Improvements underway at R.R. State Park
The upgrades at the Roaring River State Park Civilian Conservation Corps (CCC) rock falls and hatchery will be completed by the opening of trout season, said Kevin Bolling, park superintendent.
G & G Construction Co., of Carthage, began the $2,299,753 Roaring River improvement project in September. Construction upgrades include dam stabilization, walkway extensions and hatchery improvements.
"The old CCC falls structure was sliding out at the bottom," said Bolling. "In an effort to firm it back up the construction crew drove sheet piling in the back and front of the structure."
The original dam and falls were constructed in the 1930s. It was built on a gravel bed, said Bolling. The crew drove piling through 20 feet of gravel to hit bedrock.
"I think if nothing would have been done we could have lost part of the fall structure," said Jerry Dean, hatchery manager. "It could have led to significant fish loss also."
After G & G Construction stabilizes the base of the dam structure, the crew will complete a walkway around the falls.
The new walkway will tie onto the present fishing access and create an angler access platform near the bottom of the falls.
"The improvements with the extension should make a lot of people happy," said Dean. "They will be able to stand right by the falls and fish."
Construction crews are also in the process of removing the metal pipe near the falls structure.

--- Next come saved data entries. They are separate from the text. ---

Computed values

Ge2Ir2Nd (I4/mmm, No. 139) by r2SCAN meta-GGA => formation energy per atom -0.85 eV atom⁻¹
tetragonal FOY by r2SCAN meta-GGA => volume per atom 13.3 Å³ per atom [experiment: FOY (R-3m): volume = 13.10 Å³/atom (diffraction)]
Ti2GeO6 (C2) by an optimally tuned hybrid (PBE-based) => optimally tuned αSR 27.0 %, WF spread Ω for the orbital used to tune the hybrid 1.59 Å²
Cs2GeI6 (Fm-3m, No. 225) by HSE06 hybrid DFT => calculated Eg (direct) 0.33 eV
KAgCrO4 (P-3m1) by r²SCAN+U => magnetic moment 0.00 μB per atom
Cr7Cs2S8 (C2/m, No. 12) by r2SCAN meta-GGA => volume per atom 25.6 Å³ per atom
CrCs4P4Si (P2/m, No. 10) by r²SCAN+rVV10 => maximum local moment m_max 1.93 Bohr magnetons, saturation magnetization 0.00 T, energy change from FM to the most stable non-FM ordering -20 meV per magnetic atom
LiIrSe2 (P-3m1) by r²SCAN+rVV10 => formation energy per atom -0.75 eV atom⁻¹
calcite-type BO3Ti by r2SCAN meta-GGA => ρ 3.79 g/cm3, cohesive energy of the solid 6.72 eV atom⁻¹
CoLa5Si2 (Fmmm, No. 69) by r2SCAN meta-GGA => maximum local moment m_max 1.60 Bohr magnetons, saturation magnetization 0.00 T, modulus of the electron spin polarization P(EF) 0.0 %, energy change from FM to the most stable non-FM ordering -38 meV per magnetic atom
BCoMn (Amm2, No. 38) by r2SCAN meta-GGA => ρ 7.17 g/cm3, cohesive energy of the solid 4.99 eV atom⁻¹, D(EF) 0.374 per eV per atom
Fe2Se4Zn (I-4, No. 82) by r2SCAN meta-GGA => volume per atom 23.8 Å³ per atom
Hf2GeO6 (C2/c) by r2SCAN meta-GGA => volume per atom 10.6 Å³ per atom
PScSe4Th2 (C2/c, No. 15) by PBEsol, Reuss's bound at 300 K => PBEsol-calculated K_Reuss at 300 K 67 GPa
InNaPt6Zn4 (I4/mmm, No. 139) by r2SCAN meta-GGA => bulk modulus K 166 GPa
Li2VF6 (P42/mnm) by r²SCAN+U (remark: the magnetic order is undecided) => magnetic moment 0.11 μB per atom
Sr5Cu2F12 (P4/mmm) by r²SCAN+rVV10 => ρ 4.43 g/cm3, decomposition energy (negative if stable) 53 meV per atom, cohesive energy of the solid 5.13 eV atom⁻¹
Na2CO2(C2O4) (C2/m) by HSE06 hybrid DFT => calculated Eg (direct) 5.11 eV, ρ 1.71 g/cm3
O4Rb3Ru (P-1, No. 2) by r2SCAN meta-GGA => maximum local moment m_max 1.34 Bohr magnetons, saturation magnetization 0.00 T, energy change from FM to the most stable non-FM ordering -50 meV per magnetic atom
Cs2O4Sr (I-42d, No. 122) by r2SCAN meta-GGA => magnetic moment 0.00 μB per atom
Ba2H6NaTc (Fm-3m, No. 225) by G0W0 with the Bethe-Salpeter equation (from r²SCAN) => lowest zero-momentum exciton energy EX (G0W0/BSE) 1.71 eV, calculated binding energy of the exciton associated with the optical gap 0.74 eV
LiMnO4V (Cmcm, No. 63), gap: HSE06, wavelength: 589, thickness: 500 by r²SCAN+U with independent particles and HSE06's gap, at 589 nm => real part of the refractive index at 589 nm (provided the direct gap exceeds the photon energy) 2.18, birefringence Δn at 589 nm for a photon energy below the direct gap 0.095
ZnFeO2 (Fdd2) by r²SCAN+U => formation energy per atom -1.52 eV atom⁻¹
Rb2BaI4 (I-42d) by r²SCAN+rVV10 => ρ 4.48 g/cm3, decomposition energy (negative if stable) 0 meV per atom, cohesive energy of the solid 3.27 eV atom⁻¹
Al2O4Sr (Pnma, No. 62) by r2SCAN meta-GGA => formation energy per atom -3.16 eV atom⁻¹ [experiment: Al2O4Sr (P21): formation enthalpy = -2340.5 kJ/mol (298 K)]
C4HgN4Se4Zn (I-4, No. 82) by r2SCAN meta-GGA => ρ 3.66 g/cm3, decomposition energy (negative if stable) 345 meV per atom, cohesive energy of the solid 4.22 eV atom⁻¹
Ba2KLaS4 (Cmmm, No. 65) by r²SCAN+rVV10 => magnetic moment 0.00 μB per atom
CaH3N (P21/c, No. 14) by r2SCAN meta-GGA => magnetic moment 0.00 μB per atom
EuMgPb (Pnma, No. 62) by r2SCAN meta-GGA => maximum local moment m_max 6.92 Bohr magnetons, saturation magnetization 0.94 T, modulus of the electron spin polarization P(EF) 86 %, energy change from FM to the most stable non-FM ordering 9 meV per magnetic atom
LiSnY (P63/mmc, No. 194) by r2SCAN meta-GGA => ρ 5.10 g/cm3, decomposition energy (negative if stable) 65 meV per atom, cohesive energy of the solid 3.69 eV atom⁻¹, D(EF) 0.33 per eV per atom
ClK2O7 (Pmn21, No. 31) by r2SCAN meta-GGA (remark: the magnetic order is undecided) => maximum local moment m_max 0.31 Bohr magnetons, saturation magnetization 0.07 T, energy change from FM to the most stable non-FM ordering 0.0 meV per magnetic atom
F6MnSi (R-3, No. 148) by HSE06 hybrid DFT => calculated bandgap 6.87 eV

The pipe will be replaced with a concrete flume, which will be beneath the walkway out of sight.
One set of stairs will be added near the pump house, and a second stairway access will be added at the far end of the dam structure.
The original project improvements were recently expanded to include a reconstruction project at the south end of the falls, said Dean.
"They are taking it apart one stone at a time and building it back with footing and fill," said Dean. "When they started the project they found that area to be in such bad shape that they had to stabilize it."
In addition to the upgrades at the CCC dam, the Roaring River project calls for major improvements to the trout hatchery.
A new water supply structure from the mouth of the spring to the hatchery will help the hatchery catch water right at the spring and prevent excess water loss, said Dean.
"The hatchery requires 13 to 14 million gallons of water a day," said Dean. "For the last four years we have seen a significant problem with low water. We hope all this will save the water that is seeping through and help us manage the water better."
The hatchery upgrade portion of the project is around 70 percent complete.
"All the pools have been relined and the piping system is just about finished," said Dean. "The inner wall on the inside of the spring pool has been 80 percent renovated."
A second construction project to install a liquid oxygen system at the hatchery will begin after Jan. 3.
"This part of the work may continue even after Feb. 15 when we plan to bring fish back to the hatchery," said Dean. "The liquid oxygen system will improve growth and survival of trout raised at Roaring River."